‘We want relationships with our readers; and you aren’t allowing that to happen.’
That’s the basic message the New York Times just sent to Apple as they backed out of their partnership with Apple News, according to this article in the NYT.
“Starting on Monday, Times articles were no longer appearing alongside those from other publications in the curated Apple News feed available on Apple devices,” the article explains.
Last fall we reported that the jury was still out on Apple News, with many publishers expressing skepticism that the partnership was worth the cost of the artificial barriers between the news and its readers.
Now, the Times may be leading the way for others to pull out, saying the partnership doesn’t strategically align with their business goals – in particular, growing their subscriber base, an important focus since 2017.
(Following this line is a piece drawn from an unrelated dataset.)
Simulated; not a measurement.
{"material": "amorphous Ge₃₀Sn₉Te₆₁", "family": "infrared chalcogenide glasses", "design": {"base": "Te", "second": "Sn", "second_percent": 9, "third": "Ge", "third_percent": 30, "fourth": null, "fourth_percent": 0}, "nominal_atomic_percent": {"Ge": 30.0, "Sn": 9.0, "Te": 61.0}, "method": "One cell of this glass, which learned potentials quenched from the melt and DFT then relaxed. One cell's values scatter about the glass's. The melts were cooled under a load, which was chosen to bring six trial glasses near their measured densities. So fast a quench leaves more disorder than a real glass has, and the composition may really crystallise or unmix. VASP then calculated the cells in r²SCAN+rVV10 at one k-point, without spin. A cell counts as relaxed if no force is over 0.15 eV/Å. A learned potential proposes how the ions follow a strain or a field, and directions in which it slides are pinned. That can leave one cell's modulus a fifth too high. The moduli are Voigt's averages, an upper bound. Neighbours are counted within 0.4 Å of the sum of their covalent radii but not across four-membered rings, and their means are over the atoms. The mean bond length averages each kind of bond's median. The formation energy is from the elements' crystals and molecules, whose runs had their own cutoff and k-meshes, with no correction. The electrons' responses are plain r²SCAN's. The spectrum is of independent electrons on a finer mesh, with the empty bands raised by HSE06's shift. Tauc's line is fitted where α is 100,000 to 400,000 per cm. The index is at 1550 nm, from that spectrum alone. The index leaves out the defects' absorption, below the Tauc gap or under 0.25 eV in r²SCAN. A nearly gapless cell's index can be a fifth from the others'.", "check_against_measurements": {"summary": "Against measurements on chalcogenide films and glasses, this method's mean error, and its root-mean-square error in a change, were: density 3% low and 4% (32 cases, and 1 with no value); Young's modulus 14% low and 20% (32 cases); index 7% high and 11% (18 cases); dielectric constant κ 4% high and 24% (8 cases, and 2 with no value); Tauc gap 22% low and 29% (27 cases). Over amorphous materials of all sorts, they were 1% high and 2% for 50 bond lengths, and 1% high and 13% for 53 coordination numbers. Between like materials the Tauc gap did no better than predicting no change. There were too few cases to judge dielectric constant κ. No formation energy or thermal conductivity was compared.", "properties": {"density": {"bar": "met", "least_change_taken_as_resolved": "10%"}, "Young's modulus": {"bar": "missed, with an error in a change of 20%, against a bar of 13% and 44% for predicting no change", "least_change_taken_as_resolved": "22%"}, "refractive index": {"bar": "missed, with an error in a change of 11%, against a bar of 3.5% and 22% for predicting no change", "least_change_taken_as_resolved": "13%"}, "mean bond length": {"bar": "missed, with an error in a change of 2.7% among films, against a bar of 2% and 22% for predicting no change", "least_change_taken_as_resolved": "4%"}, "mean coordination number": {"bar": "missed, with an error in a change of 13% (15% among films), against a bar of 10% and 69% for predicting no change", "least_change_taken_as_resolved": "17%"}}, "failed": {"Tauc gap, between like materials": "an error in a change of 29%, against a bar of 9% and 24% for predicting no change"}}, "atoms_in_the_cell": {"Ge": 30, "Sn": 9, "Te": 61}, "density_g_per_cm3": 5.653, "youngs_modulus_gpa": 25.673, "mean_coordination": 2.88, "mean_bond_length_angstrom": 2.781, "formation_energy_ev_per_atom": 0.011, "refractive_index": 4.878, "bulk_modulus_gpa": 20.603, "shear_modulus_gpa": 9.933, "hse06_gap_between_levels_at_gamma_ev": 0.292, "failures": ["It gave no response to a field. Its gap in r²SCAN is under 0.25 eV, which is too narrow for a finite field."], "structure_from_the_learned_potential": {"cubic_cell_side_angstrom": 14.704, "positions_angstrom": {"Ge": [[2.083, 1.599, 3.05], [6.941, 4.056, 2.967], [6.819, 1.604, 10.777], [2.595, 4.065, 5.957], [5.604, 9.431, 6.135], [3.679, 10.797, 1.727], [1.015, 1.018, 13.78], [14.235, 7.733, 11.257], [10.298, 3.498, 10.577], [9.483, 6.753, 2.058], [13.947, 4.549, 11.813], [8.884, 3.758, 4.519], [13.199, 5.294, 7.874], [4.094, 6.912, 1.763], [3.661, 7.684, 8.713], [11.654, 2.388, 14.5], [0.947, 5.83, 4.792], [11.354, 6.787, 9.156], [4.846, 2.282, 13.66], [4.413, 13.376, 9.518], [11.568, 10.736, 10.566], [1.64, 12.601, 11.081], [5.97, 5.959, 6.15], [2.61, 5.581, 12.842], [14.177, 1.995, 5.448], [11.586, 12.17, 1.971], [10.468, 8.609, 13.928], [7.818, 12.451, 3.862], [3.951, 9.498, 12.379], [11.993, 5.26, 4.133]], "Sn": [[9.721, 13.98, 11.194], [7.965, 9.641, 10.8], [0.479, 12.478, 0.605], [13.722, 8.928, 2.67], [6.189, 0.939, 5.287], [8.665, 0.962, 0.585], [2.228, 12.501, 6.263], [6.546, 8.096, 14.615], [9.506, 12.308, 6.89]], "Te": [[9.063, 1.541, 9.347], [6.388, 8.255, 8.505], [1.544, 11.202, 3.185], [0.591, 6.723, 9.163], [10.657, 2.619, 2.231], [5.241, 12.856, 1.123], [7.088, 14.46, 12.594], [8.747, 12.675, 1.391], [0.522, 6.966, 13.561], [14.352, 13.787, 12.526], [9.251, 6.433, 4.649], [8.888, 9.21, 1.478], [9.972, 11.106, 12.626], [12.245, 13.127, 9.629], [6.241, 3.866, 11.897], [3.25, 4.117, 0.158], [7.746, 5.221, 0.769], [10.332, 9.255, 8.75], [1.849, 4.038, 10.841], [14.155, 3.198, 14.242], [5.18, 9.146, 3.007], [13.214, 14.384, 1.981], [12.889, 10.511, 0.274], [6.161, 1.636, 2.365], [4.154, 5.027, 7.966], [6.153, 10.687, 13.016], [2.339, 9.814, 14.424], [2.812, 14.66, 0.857], [0.594, 3.099, 7.533], [14.336, 3.721, 3.504], [9.11, 5.452, 9.3], [4.631, 5.115, 3.76], [11.905, 1.206, 6.37], [11.855, 6.855, 11.759], [2.831, 1.543, 11.847], [2.791, 8.419, 6.185], [7.998, 12.555, 9.222], [4.636, 6.969, 11.964], [2.649, 10.114, 10.218], [9.216, 14.368, 4.951], [0.873, 10.118, 7.207], [11.095, 3.813, 6.507], [13.353, 7.117, 5.634], [7.147, 3.533, 6.534], [9.777, 3.622, 13.131], [3.835, 13.353, 12.295], [14.066, 10.299, 10.999], [11.984, 6.494, 1.391], [1.41, 6.875, 2.356], [0.382, 14.48, 4.274], [11.41, 14.56, 13.942], [5.193, 12.813, 4.112], [5.03, 1.209, 8.951], [5.069, 11.986, 6.971], [3.299, 1.341, 5.532], [8.457, 7.245, 12.522], [8.353, 10.271, 5.278], [1.785, 14.003, 8.847], [12.331, 12.197, 6.885], [12.736, 2.875, 10.034], [11.944, 10.806, 4.18]]}}, "structure_relaxed_by_dft": {"cubic_cell_side_angstrom": 14.797, "positions_angstrom": {"Ge": [[1.812, 1.537, 3.127], [6.851, 4.05, 3.011], [6.899, 1.646, 10.868], [2.476, 4.0, 5.984], [5.766, 9.487, 6.178], [4.039, 10.79, 1.537], [1.094, 0.942, 13.775], [14.439, 7.91, 11.274], [10.414, 3.536, 10.74], [9.394, 6.629, 1.957], [13.934, 4.595, 12.161], [8.823, 3.72, 4.573], [13.326, 5.313, 7.937], [4.002, 6.893, 1.766], [3.616, 7.79, 8.653], [11.79, 2.273, 14.624], [0.851, 5.908, 4.941], [11.468, 6.875, 9.15], [4.86, 2.316, 13.688], [4.508, 13.474, 9.612], [11.677, 10.882, 10.615], [1.555, 12.694, 11.004], [5.802, 5.972, 6.139], [2.629, 5.684, 12.94], [14.134, 1.927, 5.582], [11.642, 12.123, 2.004], [10.742, 8.487, 14.223], [7.924, 12.448, 3.904], [4.051, 9.596, 12.309], [11.936, 5.33, 4.165]], "Sn": [[9.619, 13.909, 11.368], [8.155, 9.636, 10.872], [0.533, 12.471, 0.547], [14.474, 9.38, 3.283], [6.196, 0.874, 5.336], [8.686, 1.027, 0.569], [2.267, 12.667, 6.214], [6.624, 8.156, 14.602], [9.572, 12.473, 7.021]], "Te": [[9.203, 1.534, 9.524], [6.398, 8.209, 8.51], [1.964, 11.355, 3.112], [0.64, 6.929, 9.13], [10.677, 2.561, 2.206], [5.604, 12.922, 1.017], [6.955, 14.581, 12.706], [8.611, 12.663, 1.289], [0.538, 7.119, 13.669], [14.407, 13.892, 12.575], [9.192, 6.429, 4.569], [8.954, 9.171, 1.429], [10.107, 11.116, 12.746], [12.156, 13.361, 9.773], [6.298, 3.915, 11.976], [3.292, 4.161, 0.138], [7.542, 5.164, 0.734], [10.615, 9.402, 8.638], [1.651, 4.159, 10.998], [14.372, 3.021, 14.508], [5.431, 9.053, 2.893], [13.234, 14.366, 1.78], [13.176, 10.231, 0.7], [6.181, 1.586, 2.397], [3.982, 5.091, 7.986], [6.282, 10.758, 12.988], [2.557, 9.692, 14.488], [2.703, 0.044, 0.914], [0.558, 2.995, 7.647], [14.352, 3.74, 3.682], [9.186, 5.54, 9.517], [4.464, 5.044, 3.738], [11.815, 1.287, 6.59], [12.008, 7.091, 11.727], [2.791, 1.586, 11.824], [2.862, 8.63, 6.12], [7.884, 12.704, 9.274], [4.597, 7.046, 11.831], [2.742, 10.233, 10.128], [9.293, 14.43, 4.933], [0.873, 10.26, 7.199], [11.14, 3.977, 6.568], [13.291, 7.181, 5.689], [7.066, 3.61, 6.6], [9.998, 3.681, 13.317], [3.669, 13.481, 12.34], [14.197, 10.497, 11.113], [11.859, 6.38, 1.222], [1.296, 6.872, 2.414], [0.135, 14.465, 4.311], [11.388, 14.569, 14.005], [5.301, 12.892, 4.027], [5.086, 1.263, 9.047], [5.153, 12.073, 6.921], [3.256, 1.225, 5.452], [8.735, 7.22, 12.656], [8.511, 10.325, 5.444], [1.882, 14.126, 8.771], [12.447, 12.566, 6.905], [12.88, 3.039, 10.156], [12.126, 11.086, 4.386]]}}, "run_times": ["melt and quench on a learned NEP in LAMMPS, and an anneal on PET-MAD-S 1.6, 6 runs (100 atoms): 1,026 to 1,368 s each on 4 vCPUs (AMD EPYC).", "r²SCAN+rVV10 relaxation in VASP, 6 runs (100 atoms): 540 to 1,854 s each on 16 vCPUs (AMD EPYC, Intel Xeon).", "r²SCAN response to a field in VASP, with no result, 3 runs: 124 to 167 s each on 16 vCPUs (AMD EPYC).", "r²SCAN+rVV10 elastic constants in VASP, 6 runs (100 atoms): 1,029 to 1,962 s each on 16 vCPUs (AMD EPYC).", "HSE06 levels in VASP, 4 runs (100 atoms): 192 to 463 s each on 16 vCPUs (AMD EPYC).", "r²SCAN optical spectrum in VASP, 4 runs (100 atoms): 410 to 949 s each on 16 vCPUs (AMD EPYC, Intel Xeon).", "r²SCAN response to a field in VASP (100 atoms): 8,443 s on 16 vCPUs (AMD EPYC).", "r²SCAN+rVV10 force constants in VASP (100 atoms): 544 s on 16 vCPUs (Intel Xeon)."]}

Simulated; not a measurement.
{"reaction": "SI2 → SI + I", "what": "Loss of I from sulfur diiodide as a radical, in the gas", "about": "Each species is calculated as one uncharged molecule in vacuum, in its lowest form found, whatever its form in a real solid, liquid or vapour. Molecules are chosen to fill series, and some have never been made.", "series": ["Loss of I from MI2 as a radical, in the gas", "Loss of X from SX2 as a radical, in the gas"], "method": {"program": "The DFT code, in Gaussian basis sets, with all electrons and scalar relativity (X2C).", "structures": "Shapes, conformers and spins were searched with the learned potential OrbMol-v2. The lowest few of each spin were then relaxed in PBE0-D3(BJ), which also gave the harmonic vibrations. That used x2c-TZVPPall on C and H, and the energies' basis on other atoms.", "energies": "Single points on those structures, each with a search for lower electronic states, in x2c-TZVPPall (quadruple zeta from K on) with added diffuse functions, and with no counterpoise correction. Open shells are unrestricted, and so is a singlet where that lowers it. Each species has the spin that is lowest in ωB97M-V, which is the main method. ωB97M(2) is a double hybrid.", "CCSD(T)": "On restricted Hartree–Fock orbitals, in x2c-TZVPPall, plus MP2's change on going to x2c-QZVPPall with added diffuse functions. Hf to Hg instead have cc-pwCVTZ-PP and cc-pwCVQZ-PP, with core potentials. The valence is correlated, with any shells just under it, and the rest is frozen. It isn't extrapolated to a complete basis.", "thermal_terms": "An ideal gas at 1 bar, of rigid rotors with PBE0-D3(BJ)'s unscaled harmonic vibrations. The entropy of modes under about 100 cm⁻¹ is damped by Grimme's formula. Only one conformer counts, so entropies and free energies of floppy molecules are rough. All the methods share these terms, and the spin–orbit shift.", "charges_and_bond_orders": "Intrinsic charges and spin populations come from the DFT code's own form of intrinsic atomic orbitals, and bond orders are Wiberg–Mayer indices in similar orbitals.", "spin_orbit_coupling": "Its shift is that of self-consistent two-component PBE0, in a triple-zeta basis with spin–orbit core potentials on heavy atoms. A light degenerate radical has its first-order lowering instead, and a free F, Cl or Br atom has its hydride's shift plus that lowering (an atom's from the DFT code's built-in PBE atom)."}, "check_against_measurements": "This reaction counts as unchecked, as the check had too few cases like it. On 36 measured main-group bond enthalpies (nearly all to H, halogens or alkyls, and none of them to Ga or In), ωB97M-V is off by a mean of 10 kJ/mol (3.1%), and passes the marks that were set beforehand.", "check_of_the_search": "Of 139 random reactions that were searched again, with 2.5 times the effort and other random starts, 0 of 263 species and 2 of 32 saddles came out over 4 kJ/mol lower. The largest fall in a barrier was 41 kJ/mol (13%). The reaction enthalpies moved by a mean of 0.1 kJ/mol (0.04%). That leaves out 1 whose repeat hadn't ended.", "doubts": ["SI has a degenerate ground state, whose spin–orbit lowering (about 9 kJ/mol to first order) is treated only roughly, and may be missed in part or wholly. Every method shares that error."], "products_less_reactants": {"enthalpy_at_298_K_kJ_per_mol": {"ωB97M-V": 144.3, "PBE0-D3(BJ)": 153.6, "r²SCAN-D4": 147.3, "ωB97M(2)": 152.3, "CCSD(T)": 148.6}, "agreement": "The 5 values agree on its sign. They span 9 kJ/mol, or 6% of ωB97M-V's.", "its_parts_kJ_per_mol": {"ωB97M-V electronic energy": 185.2, "spin–orbit shift": -40.5, "PBE0-D3(BJ) zero-point energy": -2.4, "heating to 298 K": 2.0}, "PBE0-D3(BJ)_entropy_at_298_K_J_per_mol_K": 114, "ωB97M-V_Gibbs_energy_at_1_bar_kJ_per_mol": {"298 K": 110, "500 K": 87, "700 K": 63}, "D3(BJ)_dispersion's_part_of_PBE0's_value_kJ_per_mol": 7.7}, "the_broken_bond_in_PBE0-D3(BJ)": {"ligand": "I", "distances_Å": {"S–I": 2.373}, "bond_order": 0.99, "relaxed_force_constant_N_per_m": 198, "ligand's_intrinsic_charge_e": 0.07, "ligand's_Bader_charge_e": 0.11, "electronic_energy_to_part_the_unrelaxed_fragments_kJ_per_mol": 198, "their_relaxation_afterwards_kJ_per_mol": {"the rest": -4, "the ligand": 0}}, "ceilings_on_the_rate": {"method": "A rough ceiling, as no path was searched: the equilibrium constant, times the rate at which the two products would rejoin if every collision of hard spheres 5 Å across did so, and at most kT/h. A barrier to rejoining, a change of spin or the need to line up makes the real rate lower, perhaps by powers of ten. It's the forward rate alone, in the high-pressure limit, so a small molecule at a reactor's pressure can be far slower, and a surface far faster. The rates aren't checked against measurements, and an error of 10 kJ/mol changes one 8-fold at 300 °C. The methods share their entropies, whose error can be tenfold too, and isn't in the spread.", "200 °C": {"log10_of_the_rate_per_s": {"ωB97M-V": -0.3, "PBE0-D3(BJ)": -1.3, "r²SCAN-D4": -0.6, "ωB97M(2)": -1.2, "CCSD(T)": -0.7}, "spread_across_methods_in_powers_of_ten": 1.0, "in_ωB97M-V": {"set_by": "the products' parting", "ΔH_kJ_per_mol": 145, "log10_of_the_prefactor_of_exp(−ΔH/RT)_per_s": 15.7}}, "300 °C": {"log10_of_the_rate_per_s": {"ωB97M-V": 2.5, "PBE0-D3(BJ)": 1.7, "r²SCAN-D4": 2.2, "ωB97M(2)": 1.8, "CCSD(T)": 2.1}, "spread_across_methods_in_powers_of_ten": 0.8, "in_ωB97M-V": {"set_by": "the products' parting", "ΔH_kJ_per_mol": 145, "log10_of_the_prefactor_of_exp(−ΔH/RT)_per_s": 15.7}}, "400 °C": {"log10_of_the_rate_per_s": {"ωB97M-V": 4.5, "PBE0-D3(BJ)": 3.7, "r²SCAN-D4": 4.2, "ωB97M(2)": 3.8, "CCSD(T)": 4.1}, "spread_across_methods_in_powers_of_ten": 0.7, "in_ωB97M-V": {"set_by": "the products' parting", "ΔH_kJ_per_mol": 145, "log10_of_the_prefactor_of_exp(−ΔH/RT)_per_s": 15.7}}}, "species": [{"species": "SI2", "name": "sulfur diiodide", "formula": "I2S", "spin": "singlet", "starts_relaxed": {"by the learned potential": 8, "by DFT, until clearly higher": 3}, "in_PBE0-D3(BJ)": {"bonds_to_the_centre": [{"ligand": "I", "count": 2, "distances_Å": {"S–I": 2.373}, "bond_order": 0.99, "relaxed_force_constant_N_per_m": 198, "ligand's_intrinsic_charge_e": 0.07}], "angles_degrees": {"I–S–I": [106]}, "centre's_charge_e": {"intrinsic": -0.14, "Bader": -0.22}, "dipole_moment_D": 0.46, "highest_filled_level_eV": -6.75, "orbital_gap_eV": 3.52, "zero_point_energy_kJ_per_mol": 4.9, "entropy_at_298_K_J_per_mol_K": 319, "strongest_harmonic_infrared_bands_[cm⁻¹,km/mol]": [[378, 17]], "atoms_Å": "S 0.000 0.000 0.000; I -0.790 -0.310 2.216; I 1.982 -1.293 -0.178"}}, {"species": "SI", "name": "sulfur monoiodide", "formula": "IS", "spin": "doublet", "⟨S²⟩_in_ωB97M-V": 0.755, "starts_relaxed": {"by the learned potential": 8, "by DFT, until clearly higher": 1}, "in_PBE0-D3(BJ)": {"bonds_to_the_centre": [{"ligand": "I", "count": 1, "distances_Å": {"S–I": 2.298}, "bond_order": 1.34, "relaxed_force_constant_N_per_m": 263, "ligand's_intrinsic_charge_e": 0.2}], "centre's_charge_e": {"intrinsic": -0.2, "Bader": -0.2}, "centre's_intrinsic_spin_population": 0.8, "dipole_moment_D": 1.06, "highest_filled_level_eV": -6.71, "orbital_gap_eV": 2.27, "zero_point_energy_kJ_per_mol": 2.5, "entropy_at_298_K_J_per_mol_K": 252, "strongest_harmonic_infrared_bands_[cm⁻¹,km/mol]": [[418, 4]], "atoms_Å": "S 0.000 0.000 0.000; I -0.695 -0.472 2.138"}}, {"species": "I", "name": "iodine atom", "formula": "I", "smiles": "[I]", "spin": "doublet", "⟨S²⟩_in_ωB97M-V": 0.753}], "run_times": ["search over shapes, conformers and spins, with the learned potential OrbMol-v2, 2 runs (2 to 3 atoms): 7 s each on 4 vCPUs (Intel Xeon).", "PBE0-D3(BJ) relaxations and vibrations, in the DFT code, 3 runs (1 to 3 atoms): 6 to 188 s each on 4 vCPUs (AMD EPYC).", "single points in four functionals, with PBE0's charges and bond orders, in the DFT code, 3 runs (1 to 3 atoms): 7 to 79 s each on 4 vCPUs (AMD EPYC).", "PBE0 single points without and with spin–orbit coupling, in the DFT code, 3 runs (1 to 3 atoms): 4 to 13 s each on 4 vCPUs (AMD EPYC).", "CCSD(T) in a triple-zeta basis, and MP2 in a quadruple-zeta one, in the DFT code (3 atoms): 16 s on 8 vCPUs (AMD EPYC).", "CCSD(T) in a triple-zeta basis, and MP2 in a quadruple-zeta one, in the DFT code, 2 runs (1 to 2 atoms): 5 to 15 s each on 4 vCPUs (AMD EPYC).", "PBE0-D3(BJ) single points of the two unrelaxed fragments, in the DFT code (2 atoms): 8 s on 4 vCPUs (AMD EPYC)."]}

“Core to a healthy model between The Times and the platforms is a direct path for sending those readers back into our environments, where we control the presentation of our report, the relationships with our readers and the nature of our business rules,” Meredith Kopit Levien, chief operating officer, wrote in a memo to employees. “Our relationship with Apple News does not fit within these parameters.”
If it all sounds vaguely familiar, that’s no surprise. Facebook’s Instant Articles and Google News both found lackluster support by big media brands that actually aim to sell their content. As the Times article notes, the relationship between news organizations and tech platforms could be marked “Complicated.”
“Companies like Google and Facebook have decimated newspaper advertising sales and disintermediated news sites by positioning their own platforms as one of the main ways that people can consume news,” the article notes.
Apple looked like a better possibility since they didn’t compete with news sites for ad revenue. They also had a more realistic treatment of what actually constitutes “news,” with humans used to rank top stories.
So when they launched Apple News +, a subscription service that offered a Netflix-style binge of various news sites, some publishers went along. Subscription revenues were not impressive, and most publishers were underwhelmed. Ultimately, it didn’t fit the model of paid news that the Times and other legitimate news organizations rely on.
“We tend to be quite leery about the idea of almost habituating people to find our journalism somewhere else,” said Mark Thompson, The Times’ chief executive. Last month they reported a subscriber base of over six million, with digital subscription revenues rising.
Maybe it’s a reflection of the times that readers are becoming more discriminate in where they get their news. Maybe it’s a good sign that the days of endlessly scrolling for something to catch the eye is being phased out by a more thoughtful approach to content consumption.
We can only hope. Meanwhile, expect more news brands to follow The Times’ lead.